Sending a million SMS messages is straightforward. Getting a million SMS messages delivered is an entirely different challenge. At the heart of that challenge sits SMS throughput rate limiting — the practice of deliberately pacing outbound message volume to stay within carrier-imposed thresholds and avoid triggering content filters. For high-volume senders running time-sensitive campaigns, understanding and implementing proper rate limiting is the difference between a strong delivery rate and watching half your traffic silently disappear into carrier filtering systems.
This guide breaks down how carrier filtering works, what throughput limits look like across different number types, and how to architect a sending strategy that maximizes volume without sacrificing deliverability.
Why Carriers Filter High-Volume SMS Traffic
Carriers like T-Mobile, AT&T, and Verizon operate sophisticated filtering systems designed to protect subscribers from spam. These systems analyze traffic patterns in real time, looking for signals that distinguish legitimate messaging from unwanted bulk sends. When your sending behavior triggers these heuristics, messages get silently dropped — no error code, no bounce notification, just a message that never arrives.
The filtering operates at multiple layers:
- Velocity-based filtering — Sudden spikes in message volume from a single number or campaign trigger automatic throttling or blocking.
- Content-based filtering — Repeated identical or near-identical message bodies across large volumes flag the traffic as spam.
- Reputation-based filtering — Numbers or campaigns with poor historical engagement (high opt-out rates, low click-through) face stricter scrutiny.
- Pattern-based filtering — Uniform send intervals, identical message lengths, and predictable sending patterns look automated and get flagged.

•••

REQUIREMENT =
Using the guide to SMS throughput rate limiting, answer these questions.
1. Which three carriers does it name as operating sophisticated filtering systems?
2. What triggers automatic throttling or blocking under velocity-based filtering?
3. Which type of filtering flags uniform send intervals and identical message lengths?

•••

ML-r²SCAN+rVV10 with HSE06 band edges gives Pm-3m BaZrO3(100) on Cmcm YBO3(100) a valence offset (film less substrate) of 0.4 eV.
an ML model of a dielectric-dependent hybrid + spin-orbit coupling predicts that the CaHfxSn1−xO3 (x = 0.75)/PbTiO3 heterojunction grown on KTaO3(001) (remark: this method failed a lab check) has an electron barrier from the first layer into the second of -2.7 eV.
ML-r2SCAN gives a-FeTaB (atomic ratio Fe:Ta:B = 78:15:7) (remark: a learned potential made the glass; the modulus is about 15% above a fully relaxed glass's) a Young's modulus of 151 GPa.
an ML model of the study of adsorption in HSE06+D4 (starting from r²SCAN's structures) gives the (1 3 1) surface of TlMnSc6ZrHf3S15 (space group Cmcm) an adsorption energy of H by HSE06+D4 of -0.6 eV.
ML-r2SCAN gives CuInHfSe3 (space group Cmcm) an electronic permittivity of 12.
ML-r2SCAN predicts that Co5U3B2 (space group P4/mbm) has an energy of formation of -0.2 eV per atom.
ML-r²SCAN+rVV10 with HSE06 band edges predicts that Fm-3m Al(111) on C2/m Y2Si2O7(110) (remark: this method failed a lab check) has an electron barrier of 1.6 eV.
ML-r2SCAN predicts that the (10-11) surface of ZnFe9Ge2 (space group P-3m1) has an adsorption energy of S by r2SCAN of -2.4 eV.
ML-r2SCAN gives Pb10Cu3Nb (space group I4/m) a shear modulus of 14 GPa.
ML-HSE06 gives the point defect S_P in Sr3P4 (space group Fdd2) (remark: further charges may be stable) a transition level above valence band (+1/0) of 0.6 eV.
ML-HSE06 gives the point defect Se_Si in AgLa3SiSe7 (space group P63) (remark: further charges may be stable) a transition level above valence band (+1/0) of 0.7 eV.
ML-r2SCAN predicts that AlMn6ZrSb5 (space group P-6m2) has a bulk modulus of 65 GPa.
ML-r²SCAN+rVV10 with HSE06 band edges gives Pm-3m CsCl(110) on F-43m InP(100) a valence offset (film less substrate) of -2.8 eV.
ML-r²SCAN+rVV10 gives bilayer Ta6PdS6 (remark: this method failed a lab check) a work of separation of 0.45 J/m².
ML-r2SCAN gives a-SiO2/(Ca,U)Ox/a-HfO2 (Ca:U = 50:50 in the interlayer) (remark: a learned potential made the glass; this method failed a lab check; the HfO2 is largely crystalline) a threshold shift of -0.38 V.
ML-r²SCAN+rVV10 predicts that the (0 0 1) surface of Cd2YNaTe4 (space group C2/m) has an ionization potential of 4.2 eV.
ML-r2SCAN gives the point defect V_N⁰ in Zn7B36N36 (space group Cm) (in the nitrogen-rich limit) a defect formation energy of 5.6 eV.
ML-r²SCAN+rVV10 with HSE06 band edges predicts that the R-3m Sb(01-15)/F-43m ZnTe(100) interface (remark: this method failed a lab check) has an electron barrier of 1.6 eV.
an ML model of a dielectric-dependent hybrid + spin-orbit coupling gives the β-Ga2O3/β-(AlxGa1−x)2O3 (x = 0.75) heterojunction grown on β-Al0.25In0.25Ga1.5O3(010) (remark: this method failed a lab check) an electron barrier from the first layer into the second of 1.4 eV.
ML-r²SCAN+rVV10 predicts that CdHoCsSe3 (space group P1) has a mean electron mass of 0.5 electron masses.
ML-r²SCAN+rVV10 with HSE06 band edges gives Fm-3m Mg2Ge(111) on Fm-3m BaS(100) a valence offset (film less substrate) of 2.7 eV.
ML-r²SCAN with hybrid band edges predicts that amorphous Sc0.5La0.5O1.09N0.27 on GaN (remark: a learned potential made the glass; this method failed a lab check) has an electron barrier of 1.2 eV.
ML-r²SCAN+rVV10 predicts that amorphous Ga50Sb42Al8 oxide (remark: a learned potential made the glass) has a formation energy of -1.9 eV/atom.
ML-r²SCAN with HSE06 band edges gives C on O's site in Ba2ZrO4 (space group I4/mmm) (in the growth that favours it most) (remark: further charges may be stable) a formation energy with Fermi level in mid gap of 3.0 eV.
ML-r²SCAN+U gives Mo2Fe3MnNp2Sr4O16 (space group P-1) a mean electron mass of 8 electron masses.
ML-r2SCAN predicts that Li4AgF5 (space group R-3m) has an energy of formation of -2.7 eV per atom.
ML-r2SCAN gives crystalline WBaN2 on amorphous ZrO2 with 7 O/nm² between them (remark: a learned potential made the glass) a unrelaxed work of separation of 3.1 J/m².
ML-r²SCAN with HSE06's shift gives non-crystalline Al–P–O–N (28.5 at.% Al, 11.6 at.% P, 35.9 at.% O and 23.9 at.% N) (remark: a learned potential made the glass; this method failed a lab check) a predicted Tauc gap of 5.1 eV.
ML-r²SCAN+rVV10 with HSE06 band edges predicts that monolayer phosphorene on Nb(110) (remark: this method failed a lab check) has an electron barrier of 0.6 eV.
ML-r²SCAN+rVV10 with HSE06 band edges predicts that the Fm-3m Au(110)/Cmcm BaZnOS(010) interface (remark: this method failed a lab check) has an electron barrier of 1.3 eV.
ML-r²SCAN+rVV10 predicts that Ag3Nb5Cs2S10O35 (space group P21) has a predicted band gap of 1.9 eV.
ML-RPBE gives the (11-20) surface of SnInTi2C (space group R3m) an adsorption energy of CH3 by RPBE of 0.3 eV.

# Machine-learning estimates for real and hypothetical materials (not simulated directly)

ML-r2SCAN+rVV10 with HSE06 band edges run on BiSbSe3 (Pnma), Ni on Bi's site, in the growth that favours it most (remark: further charges may be stable) finished: formation energy with Fermi level in mid gap = 1.0 eV
ML-r2SCAN with HSE06 band edges run on ZnGa4As4S (R3m), Ca_i center, under the most favorable growth conditions for the defect (remark: further charges may be stable) finished: formation energy with Fermi level in mid gap = 2.6 eV
ML-r2SCAN+rVV10 with HSE06 band edges run on KRb3CrPo3Te4S8 (P-1), V_Te center, under the most favorable growth conditions for the defect (remark: further charges may be stable) finished: formation energy with Fermi level in mid gap = 0.5 eV
an ML model of the study of a defect (r2SCAN, against HSE06's band edges) run on Ca3MgMo4O16 (I41/a), interstitial Na (remark: further charges may be stable) finished: defect's formation energy in mid-gap, under the growth that favours it = 0.5 eV
ML-r2SCAN with HSE06 band edges run on FeSi4As4 (P1), Se_As center, under the most favorable growth conditions for the defect (remark: further charges may be stable) finished: formation energy with Fermi level in mid gap = 0.6 eV
ML-r2SCAN with HSE06 band edges run on CsNaGe2 (P21/c), H_i center, under the most favorable growth conditions for the defect (remark: further charges may be stable) finished: formation energy with Fermi level in mid gap = 1.3 eV
ML-r2SCAN+rVV10 with HSE06 band edges run on MgGeSb2 (I-42d), H_i center, under the most favorable growth conditions for the defect (remark: further charges may be stable) finished: formation energy with Fermi level in mid gap = 1.6 eV
ML-r2SCAN+rVV10 with HSE06 band edges run on CuC2N3 (Cmcm), P_i center, under the most favorable growth conditions for the defect (remark: further charges may be stable) finished: formation energy with Fermi level in mid gap = 4.0 eV
ML-r2SCAN with HSE06 band edges run on monoclinic Bi2Te2O5(TeO3)2, H_i center, under the most favorable growth conditions for the defect (remark: further charges may be stable) finished: formation energy with Fermi level in mid gap = 0.4 eV
an ML model of the study of a defect (r2SCAN, against HSE06's band edges) run on Ag2VSiTe2S2 (C2), S_i center (remark: further charges may be stable) finished: defect's formation energy in mid-gap, under the growth that favours it = 1.7 eV
an ML model of the study of a defect (r2SCAN, against HSE06's band edges, with one trapped carrier's self-interaction removed) run on Ca11Al14O32 (C2), Au_Al center (remark: further charges may be stable) finished: defect's formation energy in mid-gap, under the growth that favours it = 3.3 eV
ML-r2SCAN with HSE06 band edges run on Mg2GeO4 (P-3m1), Al_Mg center, under the most favorable growth conditions for the defect (remark: further charges may be stable) finished: formation energy with Fermi level in mid gap = 0.1 eV
ML-r2SCAN with HSE06 band edges run on SbO(AsO4) (P212121), N_Sb center, under the most favorable growth conditions for the defect (remark: further charges may be stable) finished: formation energy with Fermi level in mid gap = 6.1 eV
ML-r2SCAN with HSE06 band edges run on Cs6Sm4Zr4W3O26 (P-1), Ba on Cs's site, in the growth that favours it most (remark: further charges may be stable) finished: formation energy with Fermi level in mid gap = -0.8 eV
ML-r2SCAN+rVV10 with HSE06 band edges run on ZrS2 (R-3m), F on S's site, in the growth that favours it most (remark: further charges may be stable) finished: formation energy with Fermi level in mid gap = 0.2 eV
ML-r2SCAN with HSE06 band edges run on ZnRh2Se4 (Fd-3m), Au_Se center, under the most favorable growth conditions for the defect (remark: further charges may be stable) finished: formation energy with Fermi level in mid gap = 1.6 eV
ML-r2SCAN with HSE06 band edges run on FeSe2 (Pnnm), F_Se center, under the most favorable growth conditions for the defect (remark: further charges may be stable) finished: formation energy with Fermi level in mid gap = 2.4 eV
ML-r2SCAN with HSE06 band edges run on BaSi4O9 (P321), P on Si's site, in the growth that favours it most (remark: further charges may be stable) finished: formation energy with Fermi level in mid gap = 0.5 eV
an ML model of the study of a defect (r2SCAN, against HSE06's band edges) run on Zn2HfO4 (I-42d), N_O center (remark: further charges may be stable) finished: defect's formation energy in mid-gap, under the growth that favours it = 2.5 eV
ML-r2SCAN with HSE06 band edges run on ErWO4Cl (C2/m), Er_Cl center, under the most favorable growth conditions for the defect (remark: further charges may be stable) finished: formation energy with Fermi level in mid gap = 2.2 eV
ML-r2SCAN with HSE06 band edges run on Y3RuO6 (R-3), O vacancy, in the growth that favours it most (remark: further charges may be stable) finished: formation energy with Fermi level in mid gap = 2.7 eV
ML-r2SCAN with HSE06 band edges run on Ba2Si3O8 (P21/c), N_O center, under the most favorable growth conditions for the defect (remark: further charges may be stable) finished: formation energy with Fermi level in mid gap = 1.6 eV
an ML model of the study of a defect (r2SCAN, against HSE06's band edges, with one trapped carrier's self-interaction removed) run on GaAl3N4 (Pm), Mg on Ga's site (remark: further charges may be stable) finished: defect's formation energy in mid-gap, under the growth that favours it = 0.5 eV
ML-r2SCAN with HSE06 band edges run on Ag2CdGeS4 (I-4), Cd on Ge's site, in the growth that favours it most (remark: further charges may be stable) finished: formation energy with Fermi level in mid gap = 1.8 eV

•••

ANSWER BELOW =
1. T-Mobile, AT&T, and Verizon.
2. Sudden spikes in message volume from a single number or campaign.
3. Pattern-based filtering.